Cities / Brussels / Agnes School
Agnes School
Catholic international school founded in 2002 by a group of Brussels families, split across two sites: nursery and primary in Etterbeek, secondary in Woluwe-Saint-Pierre.
In brief
Catholic international school founded in 2002 by a group of Brussels families, split across two sites: nursery and primary in Etterbeek, secondary in Woluwe-Saint-Pierre. Bilingual French-English or French-Dutch in primary, trilingual at secondary, with the IB Diploma offered in the upper cycle as a candidate school.
Curriculum runs the Belgian programme enriched with Cambridge at primary, with the IB layer added in the final two secondary years. Stated teacher-to-student ratio of one to eight is unusually low for Brussels. Annual fees roughly 8,700 to 12,200 euros place it well below the embassy-circuit international schools.

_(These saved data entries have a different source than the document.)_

O 11.272 0.747 15.772
O 11.433 5.209 15.778
H 7.514 3.656 16.141
O 7.396 2.704 16.212
H 11.29 1.568 16.267
H 11.411 5.313 16.731

A slab (FH11O59Si29), relaxed in r2SCAN+rVV10 with the first 34 atoms held:
100
Lattice="12.0481 0 0 -0.1842 12.0409 0 0 0 25" pbc="T T F"
H 6.495 8.504 6
H 1.397 2.37 6.221
H 5.891 4.253 6.189
H 11.44 11.547 6.235
O 0.269 11.591 6.618
O 0.771 2.226 6.933
O 8.161 3.645 7.092
H 10.633 4.226 7.212
Si 6.606 3.958 7.436
Si 6.571 8.685 7.449
Si 0.771 0.764 7.654
O 7.192 10.182 7.744
H 2.94 4.14 7.884
Si 9.444 3.98 8.027
O 5.941 2.668 8.148
O 7.549 7.546 8.092
O 5.076 8.57 8.086
O 2.237 0.405 8.21
O 6.488 5.182 8.481
O 9.145 0.083 8.704
O 11.695 0.874 8.784
O 9.067 5.368 8.81
O 3.884 10.753 8.875
O 9.703 2.679 8.951
Si 7.654 6.183 8.968
Si 7.948 10.878 9.001
Si 3.326 0.06 9.347
Si 10.2 1.178 9.301
Si 4.285 9.267 9.312
O 8.806 9.659 9.647
O 2.968 8.441 9.835
O 6.863 11.426 10.101
O 5.329 9.28 10.562
O 2.308 11.819 10.685
Si 3.01 4.293 9.33
O 2.997 5.889 9.465
O 4.471 1.166 9.661
Si 5.365 2.518 9.672
O 4.384 3.752 9.985
O 1.807 3.58 10.152
O 7.325 6.419 10.537
Si 2.844 7.021 10.576
O 6.521 2.634 10.822
O 10.343 1.09 10.902
Si 9.205 9.481 11.213
O 1.405 6.791 11.291
O 10.696 9.989 11.488
O 11.732 3.266 11.551
O 4.134 7.027 11.574
Si 1.3 3.303 11.67
O 9.004 7.968 11.718
Si 7.108 11.491 11.705
O 9.045 3.183 11.765
Si 10.45 2.358 11.913
Si 4.956 8.402 11.909
O 7.95 0.868 12.044
Si 7.612 2.444 12.014
Si 7.655 7.098 11.957
Si 2.014 0.278 12.144
O 8.193 10.374 12.1
O 1.954 1.911 12.222
O 0.337 11.782 12.368
O 6.405 8.003 12.485
O 1.696 4.566 12.638
O 5.866 11.31 12.726
Si 1.174 6.11 12.753
Si 11.445 10.558 12.801
O 3.963 9.253 12.85
O 7.946 6.075 13.174
O 11.703 6.125 13.346
O 0.254 9.301 13.34
O 2.765 11.616 13.27
O 10.707 1.815 13.402
O 7.173 2.775 13.542
O 1.957 7.153 13.735
O 10.383 11.193 13.873
Si 3.366 10.27 13.961
Si 1.169 8.444 14.374
Si 5.95 11.285 14.377
Si 10.326 0.661 14.466
H 8.042 10.527 14.629
Si 8.21 6.521 14.717
O 8.766 0.899 14.81
O 6.237 0.743 14.933
Si 7.424 1.835 14.871
Si 11.244 6.537 14.866
O 9.724 7.066 14.851
O 2.284 9.487 14.888
O 7.141 10.287 14.876
O 4.576 10.675 14.936
H 7.109 8.475 15.145
O 7.146 7.524 15.346
O 0.129 7.767 15.422
F 8.113 5.197 15.587
O 11.279 0.748 15.766
O 11.42 5.204 15.772
H 7.517 3.658 16.137
H 11.325 1.578 16.244
O 7.405 2.706 16.212
H 11.309 5.29 16.721

A slab (FH11O59Si29), relaxed in r2SCAN+rVV10 with the first 34 atoms held:
100
Lattice="12.0481 0 0 -0.1842 12.0409 0 0 0 25" pbc="T T F"
H 6.495 8.504 6
H 1.397 2.37 6.221
H 5.891 4.253 6.189
H 11.44 11.547 6.235
O 0.269 11.591 6.618
O 0.771 2.226 6.933
O 8.161 3.645 7.092
H 10.633 4.226 7.212
Si 6.606 3.958 7.436
Si 6.571 8.685 7.449
Si 0.771 0.764 7.654
O 7.192 10.182 7.744
H 2.94 4.14 7.884
Si 9.444 3.98 8.027
O 5.941 2.668 8.148
O 7.549 7.546 8.092
O 5.076 8.57 8.086
O 2.237 0.405 8.21
O 6.488 5.182 8.481
O 9.145 0.083 8.704
O 11.695 0.874 8.784
O 9.067 5.368 8.81
O 3.884 10.753 8.875
O 9.703 2.679 8.951
Si 7.654 6.183 8.968
Si 7.948 10.878 9.001
Si 3.326 0.06 9.347
Si 10.2 1.178 9.301
Si 4.285 9.267 9.312
O 8.806 9.659 9.647
O 2.968 8.441 9.835
O 6.863 11.426 10.101
O 5.329 9.28 10.562
O 2.308 11.819 10.685
Si 3.01 4.294 9.33
O 2.998 5.89 9.465
O 4.471 1.166 9.661
Si 5.365 2.518 9.671
O 4.385 3.752 9.985
O 1.807 3.58 10.152
O 7.325 6.418 10.538
Si 2.844 7.021 10.576
O 6.521 2.634 10.822
O 10.345 1.091 10.901
Si 9.204 9.481 11.213
O 1.405 6.79 11.291
O 10.695 9.989 11.49
O 11.732 3.267 11.55
O 4.133 7.028 11.575
Si 1.3 3.303 11.669
O 9.004 7.968 11.719
Si 7.108 11.493 11.705
O 9.045 3.185 11.763
Si 10.451 2.36 11.911
Si 4.956 8.402 11.909
O 7.953 0.869 12.041
Si 7.613 2.444 12.013
Si 7.655 7.097 11.957
Si 2.013 0.278 12.144
O 8.19 10.373 12.1
O 1.953 1.91 12.221
O 0.336 11.781 12.368
O 6.406 8.002 12.484
O 1.698 4.566 12.638
O 5.866 11.316 12.726
Si 1.175 6.109 12.753
Si 11.444 10.558 12.803
O 3.966 9.254 12.852
O 7.946 6.076 13.176
O 11.705 6.123 13.348
O 0.252 9.3 13.342
O 2.764 11.616 13.27
O 10.707 1.818 13.401
O 7.174 2.775 13.54
O 1.958 7.154 13.733
O 10.384 11.193 13.876
Si 3.366 10.271 13.961
Si 1.17 8.443 14.374
Si 5.949 11.29 14.377
Si 10.328 0.663 14.465
H 8.04 10.529 14.619
Si 8.209 6.528 14.717
O 8.766 0.895 14.807
O 6.237 0.746 14.936
Si 7.427 1.835 14.87
Si 11.244 6.536 14.867
O 9.725 7.067 14.851
O 2.285 9.487 14.888
O 7.141 10.291 14.874
O 4.574 10.68 14.936
H 7.112 8.489 15.139
O 7.148 7.537 15.341
O 0.131 7.765 15.422
F 8.105 5.209 15.593
O 11.281 0.759 15.764
O 11.416 5.204 15.775
H 7.519 3.663 16.13
H 11.366 1.607 16.202
O 7.417 2.709 16.208
H 11.28 5.286 16.721

A slab (FH11O59Si29), relaxed in r2SCAN+rVV10 with the first 34 atoms held:
100
Lattice="12.0481 0 0 -0.1842 12.0409 0 0 0 25" pbc="T T F"
H 6.495 8.504 6
H 1.397 2.37 6.221
H 5.891 4.253 6.189
H 11.44 11.547 6.235
O 0.269 11.591 6.618
O 0.771 2.226 6.933
O 8.161 3.645 7.092
H 10.633 4.226 7.212
Si 6.606 3.958 7.436
Si 6.571 8.685 7.449
Si 0.771 0.764 7.654
O 7.192 10.182 7.744
H 2.94 4.14 7.884
Si 9.444 3.98 8.027
O 5.941 2.668 8.148
O 7.549 7.546 8.092
O 5.076 8.57 8.086
O 2.237 0.405 8.21
O 6.488 5.182 8.481
O 9.145 0.083 8.704
O 11.695 0.874 8.784
O 9.067 5.368 8.81
O 3.884 10.753 8.875
O 9.703 2.679 8.951
Si 7.654 6.183 8.968
Si 7.948 10.878 9.001
Si 3.326 0.06 9.347
Si 10.2 1.178 9.301
Si 4.285 9.267 9.312
O 8.806 9.659 9.647
O 2.968 8.441 9.835
O 6.863 11.426 10.101
O 5.329 9.28 10.562
O 2.308 11.819 10.685
Si 3.01 4.293 9.33
O 2.996 5.889 9.465
O 4.471 1.166 9.661
Si 5.365 2.518 9.671
O 4.384 3.752 9.985
O 1.807 3.579 10.152
O 7.325 6.419 10.537
Si 2.844 7.021 10.576
O 6.521 2.634 10.822
O 10.343 1.089 10.902
Si 9.205 9.481 11.213
O 1.405 6.792 11.292
O 10.696 9.991 11.488
O 11.731 3.265 11.551
O 4.134 7.027 11.574
Si 1.3 3.303 11.669
O 9.004 7.969 11.718
Si 7.108 11.491 11.705
O 9.044 3.182 11.766
Si 10.45 2.357 11.913
Si 4.956 8.402 11.909
O 7.948 0.868 12.045
Si 7.611 2.444 12.014
Si 7.656 7.097 11.957
Si 2.014 0.279 12.144
O 8.193 10.374 12.1
O 1.955 1.911 12.221
O 0.337 11.782 12.369
O 6.406 8.002 12.485
O 1.695 4.567 12.637
O 5.866 11.308 12.725
Si 1.173 6.11 12.753
Si 11.444 10.56 12.802
O 3.963 9.252 12.85
O 7.948 6.073 13.172
O 11.702 6.126 13.346
O 0.252 9.301 13.341
O 2.766 11.616 13.27
O 10.707 1.815 13.403
O 7.171 2.776 13.542
O 1.955 7.154 13.735
O 10.383 11.194 13.875
Si 3.367 10.27 13.961
Si 1.169 8.445 14.374
Si 5.95 11.284 14.377
Si 10.324 0.663 14.468
H 8.042 10.525 14.624
Si 8.212 6.514 14.716
O 8.764 0.902 14.811
O 6.234 0.741 14.931
Si 7.42 1.835 14.871
Si 11.249 6.536 14.869
O 9.726 7.054 14.854
O 2.284 9.488 14.888
O 7.142 10.287 14.876
O 4.576 10.673 14.936
H 7.112 8.47 15.144
O 7.149 7.519 15.346
O 0.129 7.771 15.424
F 8.108 5.189 15.582
O 11.274 0.75 15.771
O 11.44 5.209 15.781
H 7.515 3.654 16.143
O 7.394 2.703 16.213
H 11.299 1.574 16.26
H 11.452 5.32 16.733

A slab (FH11O59Si29), relaxed in r2SCAN+rVV10 with the first 34 atoms held:
100
Lattice="12.0481 0 0 -0.1842 12.0409 0 0 0 25" pbc="T T F"
H 6.495 8.504 6
H 1.397 2.37 6.221
H 5.891 4.253 6.189
H 11.44 11.547 6.235
O 0.269 11.591 6.618
O 0.771 2.226 6.933
O 8.161 3.645 7.092
H 10.633 4.226 7.212
Si 6.606 3.958 7.436
Si 6.571 8.685 7.449
Si 0.771 0.764 7.654
O 7.192 10.182 7.744
H 2.94 4.14 7.884
Si 9.444 3.98 8.027
O 5.941 2.668 8.148
O 7.549 7.546 8.092
O 5.076 8.57 8.086
O 2.237 0.405 8.21
O 6.488 5.182 8.481
O 9.145 0.083 8.704
O 11.695 0.874 8.784
O 9.067 5.368 8.81
O 3.884 10.753 8.875
O 9.703 2.679 8.951
Si 7.654 6.183 8.968
Si 7.948 10.878 9.001
Si 3.326 0.06 9.347
Si 10.2 1.178 9.301
Si 4.285 9.267 9.312
O 8.806 9.659 9.647
O 2.968 8.441 9.835
O 6.863 11.426 10.101
O 5.329 9.28 10.562
O 2.308 11.819 10.685
Si 3.011 4.295 9.329
O 3.004 5.891 9.457
O 4.472 1.166 9.661
Si 5.364 2.518 9.671
O 4.383 3.751 9.985
O 1.806 3.584 10.15
O 7.323 6.423 10.535
Si 2.846 7.019 10.572
O 6.521 2.635 10.822
O 10.342 1.091 10.903
Si 9.203 9.484 11.215
O 1.404 6.783 11.278
O 11.732 3.267 11.548
O 10.688 10.003 11.501
O 4.136 7.024 11.57
Si 1.302 3.304 11.667
O 9.002 7.971 11.719
Si 7.103 11.491 11.705
O 9.041 3.183 11.77
Si 10.449 2.362 11.909
Si 4.955 8.4 11.908
O 7.946 0.868 12.043
Si 7.607 2.443 12.016
Si 7.655 7.097 11.956
Si 2.014 0.279 12.144
O 8.188 10.374 12.104
O 1.955 1.912 12.217
O 0.335 11.787 12.374
O 6.405 8.001 12.487
O 1.695 4.566 12.637
Si 1.171 6.111 12.744
O 5.86 11.306 12.722
O 3.958 9.25 12.846
Si 11.438 10.571 12.816
O 7.948 6.064 13.161
O 11.703 6.125 13.338
O 2.765 11.613 13.27
O 10.708 1.834 13.406
O 0.236 9.309 13.358
O 7.162 2.772 13.543
O 1.955 7.162 13.716
O 10.386 11.219 13.894
Si 3.361 10.263 13.96
Si 1.163 8.439 14.375
Si 5.943 11.272 14.373
Si 10.307 0.695 14.473
H 8.025 10.472 14.534
Si 8.226 6.486 14.709
O 8.741 0.893 14.802
O 9.734 7.032 14.839
O 6.216 0.731 14.928
Si 7.396 1.829 14.873
Si 11.26 6.515 14.881
O 2.277 9.485 14.886
O 7.14 10.276 14.864
O 4.572 10.661 14.935
H 7.104 8.419 15.163
O 7.153 7.469 15.358
O 0.135 7.752 15.423
F 8.15 5.136 15.541
H 11.213 4.387 15.652
O 11.245 0.992 15.756
O 11.487 5.276 15.886
O 7.362 2.683 16.222
H 7.507 3.632 16.178
H 11.06 0.572 16.597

The school is explicitly Catholic and explicit about it. That is part of the appeal for families who want a values-led environment, and equally the part some families feel limits how welcoming the community is to children from different backgrounds. Track record on academics is strong; the question for an arriving family is fit, both with the religious framing and with the relatively traditional approach to discipline and pastoral care.
Reviews
A small Brussels Catholic school built around bilingual immersion, French paired with English or with Dutch, that has grown a secondary on a second campus in Woluwe and recently added the IB Diploma in the final two years. The feel is family-scale and values-led rather than corporate international. Parent talk that does circulate is warm on the early years and the personal attention; the structural caveat sits with the Dutch track, where French speakers tend to dominate the class mix.
Positives
- Small-school feel. Family atmosphere with a high adult-to-pupil ratio and individual tutoring. The early years in Etterbeek attract the warmest praise, with parents describing close pastoral attention and a cosy multi-nationality mix.
- Bilingual immersion from 20 months. Genuine immersion model in French/English or French/Dutch tracks, with classroom time split roughly 60/30/10 across the languages by secondary. Parents in the English stream tend to report strong language outcomes.
- Catholic, values-led ethos. Identity as a Catholic school is explicit and shapes daily life. Parents who describe it positively use the language of formation and character; the school is not trying to be a secular international academy.
- IB Diploma in final two years. Authorisation to run the IB Diploma in 5th and 6th secondary on the Woluwe-Saint-Pierre campus is recent, so the cohort history is short and exam track record is still being built.
Considerations
- Dutch immersion in practice. Parents looking specifically for a French/Dutch environment talk about classrooms where French speakers dominate and authentic Dutch peer exposure is thin, even though the structural offer is there.
- Two-campus split. Primary sits in Etterbeek on Rue Louis Hap; secondary moves to Avenue Père Damien in Woluwe-Saint-Pierre. Continuity of community is real, but families coordinate around two locations and the move up coincides with the language model expanding to three.